> _Assignment_: Your answer should consist solely of the lines from the first line of the data through the line with "Cd3MgSTe3 (space group", each reproduced exactly.

━━━

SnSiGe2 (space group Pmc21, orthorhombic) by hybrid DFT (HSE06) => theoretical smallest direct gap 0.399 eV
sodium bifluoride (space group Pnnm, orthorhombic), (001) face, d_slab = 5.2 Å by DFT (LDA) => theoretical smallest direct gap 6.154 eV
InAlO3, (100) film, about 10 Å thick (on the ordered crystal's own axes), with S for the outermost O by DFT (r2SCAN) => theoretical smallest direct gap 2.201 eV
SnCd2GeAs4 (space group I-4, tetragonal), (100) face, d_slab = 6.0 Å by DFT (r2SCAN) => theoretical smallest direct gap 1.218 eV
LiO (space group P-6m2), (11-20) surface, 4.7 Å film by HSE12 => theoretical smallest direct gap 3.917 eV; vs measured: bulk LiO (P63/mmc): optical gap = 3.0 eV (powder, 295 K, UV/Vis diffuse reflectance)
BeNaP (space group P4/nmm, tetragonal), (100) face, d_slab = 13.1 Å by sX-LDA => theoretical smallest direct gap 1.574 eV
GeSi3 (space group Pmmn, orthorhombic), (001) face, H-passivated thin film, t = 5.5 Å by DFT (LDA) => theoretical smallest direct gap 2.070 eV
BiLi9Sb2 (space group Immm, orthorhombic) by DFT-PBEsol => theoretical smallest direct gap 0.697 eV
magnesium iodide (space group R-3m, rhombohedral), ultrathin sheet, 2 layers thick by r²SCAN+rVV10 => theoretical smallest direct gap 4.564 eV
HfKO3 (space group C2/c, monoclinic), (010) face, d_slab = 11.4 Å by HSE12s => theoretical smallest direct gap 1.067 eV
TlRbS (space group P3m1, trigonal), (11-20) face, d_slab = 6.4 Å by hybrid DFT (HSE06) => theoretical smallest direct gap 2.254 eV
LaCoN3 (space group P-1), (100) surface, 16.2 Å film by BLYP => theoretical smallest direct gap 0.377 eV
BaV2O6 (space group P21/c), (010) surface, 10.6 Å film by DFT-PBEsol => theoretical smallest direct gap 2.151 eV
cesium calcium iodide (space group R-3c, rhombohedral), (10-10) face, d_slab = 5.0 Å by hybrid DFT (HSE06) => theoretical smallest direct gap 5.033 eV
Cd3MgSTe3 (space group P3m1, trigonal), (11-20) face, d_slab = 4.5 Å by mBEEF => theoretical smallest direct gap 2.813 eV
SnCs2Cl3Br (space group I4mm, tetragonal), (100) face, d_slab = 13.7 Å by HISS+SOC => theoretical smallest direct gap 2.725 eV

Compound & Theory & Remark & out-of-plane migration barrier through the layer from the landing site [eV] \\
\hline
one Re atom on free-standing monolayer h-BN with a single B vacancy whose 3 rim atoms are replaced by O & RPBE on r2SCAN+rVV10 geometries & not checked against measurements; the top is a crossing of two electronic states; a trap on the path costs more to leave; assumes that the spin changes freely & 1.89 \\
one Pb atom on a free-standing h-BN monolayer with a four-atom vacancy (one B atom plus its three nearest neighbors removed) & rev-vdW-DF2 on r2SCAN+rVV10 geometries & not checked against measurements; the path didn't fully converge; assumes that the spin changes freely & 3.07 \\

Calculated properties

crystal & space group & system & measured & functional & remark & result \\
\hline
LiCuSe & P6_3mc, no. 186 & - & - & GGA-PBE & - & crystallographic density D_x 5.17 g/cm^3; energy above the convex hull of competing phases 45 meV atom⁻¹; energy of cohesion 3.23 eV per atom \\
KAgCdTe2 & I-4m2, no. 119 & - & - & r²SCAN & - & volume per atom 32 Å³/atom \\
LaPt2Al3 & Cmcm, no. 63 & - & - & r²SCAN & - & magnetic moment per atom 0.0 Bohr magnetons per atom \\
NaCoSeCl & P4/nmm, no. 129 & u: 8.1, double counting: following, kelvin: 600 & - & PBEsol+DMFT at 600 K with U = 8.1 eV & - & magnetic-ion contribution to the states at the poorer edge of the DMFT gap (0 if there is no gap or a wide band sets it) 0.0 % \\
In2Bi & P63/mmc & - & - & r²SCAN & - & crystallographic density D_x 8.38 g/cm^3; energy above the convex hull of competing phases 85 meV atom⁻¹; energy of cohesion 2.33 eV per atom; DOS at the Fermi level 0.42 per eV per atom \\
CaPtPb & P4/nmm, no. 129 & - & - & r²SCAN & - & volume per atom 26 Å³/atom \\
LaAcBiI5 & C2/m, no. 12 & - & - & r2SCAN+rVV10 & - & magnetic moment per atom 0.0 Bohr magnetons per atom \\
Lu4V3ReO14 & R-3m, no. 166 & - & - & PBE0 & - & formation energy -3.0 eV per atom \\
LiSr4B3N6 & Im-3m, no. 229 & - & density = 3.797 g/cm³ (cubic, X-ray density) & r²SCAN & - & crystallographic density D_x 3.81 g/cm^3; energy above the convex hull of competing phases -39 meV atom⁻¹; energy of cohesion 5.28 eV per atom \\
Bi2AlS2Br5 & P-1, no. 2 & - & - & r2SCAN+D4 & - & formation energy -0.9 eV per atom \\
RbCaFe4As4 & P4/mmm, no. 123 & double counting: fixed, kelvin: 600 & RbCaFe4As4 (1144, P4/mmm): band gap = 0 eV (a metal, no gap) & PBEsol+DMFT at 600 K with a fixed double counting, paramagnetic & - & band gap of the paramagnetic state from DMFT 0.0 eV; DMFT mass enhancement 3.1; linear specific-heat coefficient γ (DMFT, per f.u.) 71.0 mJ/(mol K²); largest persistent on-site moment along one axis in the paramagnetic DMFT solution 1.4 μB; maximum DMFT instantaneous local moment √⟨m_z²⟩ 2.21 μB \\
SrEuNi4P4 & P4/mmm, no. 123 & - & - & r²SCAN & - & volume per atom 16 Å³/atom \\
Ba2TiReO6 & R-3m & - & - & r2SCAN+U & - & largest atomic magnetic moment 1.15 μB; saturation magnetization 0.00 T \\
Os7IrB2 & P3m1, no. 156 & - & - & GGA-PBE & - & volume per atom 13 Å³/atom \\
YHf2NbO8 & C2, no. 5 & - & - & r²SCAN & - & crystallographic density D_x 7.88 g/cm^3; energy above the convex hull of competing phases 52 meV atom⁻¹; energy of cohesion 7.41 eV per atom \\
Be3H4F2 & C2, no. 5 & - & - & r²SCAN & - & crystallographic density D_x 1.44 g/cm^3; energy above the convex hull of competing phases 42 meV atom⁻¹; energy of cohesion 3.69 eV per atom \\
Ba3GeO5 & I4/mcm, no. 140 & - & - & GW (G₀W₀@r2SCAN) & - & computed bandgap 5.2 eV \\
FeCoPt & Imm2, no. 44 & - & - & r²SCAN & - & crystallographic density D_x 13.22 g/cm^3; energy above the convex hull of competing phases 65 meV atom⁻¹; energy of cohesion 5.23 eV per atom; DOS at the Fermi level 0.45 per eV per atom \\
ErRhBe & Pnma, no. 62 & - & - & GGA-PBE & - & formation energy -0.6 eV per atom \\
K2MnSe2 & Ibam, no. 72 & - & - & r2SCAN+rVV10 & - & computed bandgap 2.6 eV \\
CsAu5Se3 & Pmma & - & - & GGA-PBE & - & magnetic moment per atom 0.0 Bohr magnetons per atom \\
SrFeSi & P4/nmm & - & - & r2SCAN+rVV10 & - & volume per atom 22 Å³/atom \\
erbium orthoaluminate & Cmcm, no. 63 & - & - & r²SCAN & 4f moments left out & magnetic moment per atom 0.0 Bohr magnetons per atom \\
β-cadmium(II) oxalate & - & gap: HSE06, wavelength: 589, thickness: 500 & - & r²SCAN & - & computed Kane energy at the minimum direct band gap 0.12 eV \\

━━━

> _Solution to this problem_:
SnSiGe2 (space group Pmc21, orthorhombic) by hybrid DFT (HSE06) => theoretical smallest direct gap 0.399 eV
sodium bifluoride (space group Pnnm, orthorhombic), (001) face, d_slab = 5.2 Å by DFT (LDA) => theoretical smallest direct gap 6.154 eV
InAlO3, (100) film, about 10 Å thick (on the ordered crystal's own axes), with S for the outermost O by DFT (r2SCAN) => theoretical smallest direct gap 2.201 eV
SnCd2GeAs4 (space group I-4, tetragonal), (100) face, d_slab = 6.0 Å by DFT (r2SCAN) => theoretical smallest direct gap 1.218 eV
LiO (space group P-6m2), (11-20) surface, 4.7 Å film by HSE12 => theoretical smallest direct gap 3.917 eV; vs measured: bulk LiO (P63/mmc): optical gap = 3.0 eV (powder, 295 K, UV/Vis diffuse reflectance)
BeNaP (space group P4/nmm, tetragonal), (100) face, d_slab = 13.1 Å by sX-LDA => theoretical smallest direct gap 1.574 eV
GeSi3 (space group Pmmn, orthorhombic), (001) face, H-passivated thin film, t = 5.5 Å by DFT (LDA) => theoretical smallest direct gap 2.070 eV
BiLi9Sb2 (space group Immm, orthorhombic) by DFT-PBEsol => theoretical smallest direct gap 0.697 eV
magnesium iodide (space group R-3m, rhombohedral), ultrathin sheet, 2 layers thick by r²SCAN+rVV10 => theoretical smallest direct gap 4.564 eV
HfKO3 (space group C2/c, monoclinic), (010) face, d_slab = 11.4 Å by HSE12s => theoretical smallest direct gap 1.067 eV
TlRbS (space group P3m1, trigonal), (11-20) face, d_slab = 6.4 Å by hybrid DFT (HSE06) => theoretical smallest direct gap 2.254 eV
LaCoN3 (space group P-1), (100) surface, 16.2 Å film by BLYP => theoretical smallest direct gap 0.377 eV
BaV2O6 (space group P21/c), (010) surface, 10.6 Å film by DFT-PBEsol => theoretical smallest direct gap 2.151 eV
cesium calcium iodide (space group R-3c, rhombohedral), (10-10) face, d_slab = 5.0 Å by hybrid DFT (HSE06) => theoretical smallest direct gap 5.033 eV
Cd3MgSTe3 (space group P3m1, trigonal), (11-20) face, d_slab = 4.5 Å by mBEEF => theoretical smallest direct gap 2.813 eV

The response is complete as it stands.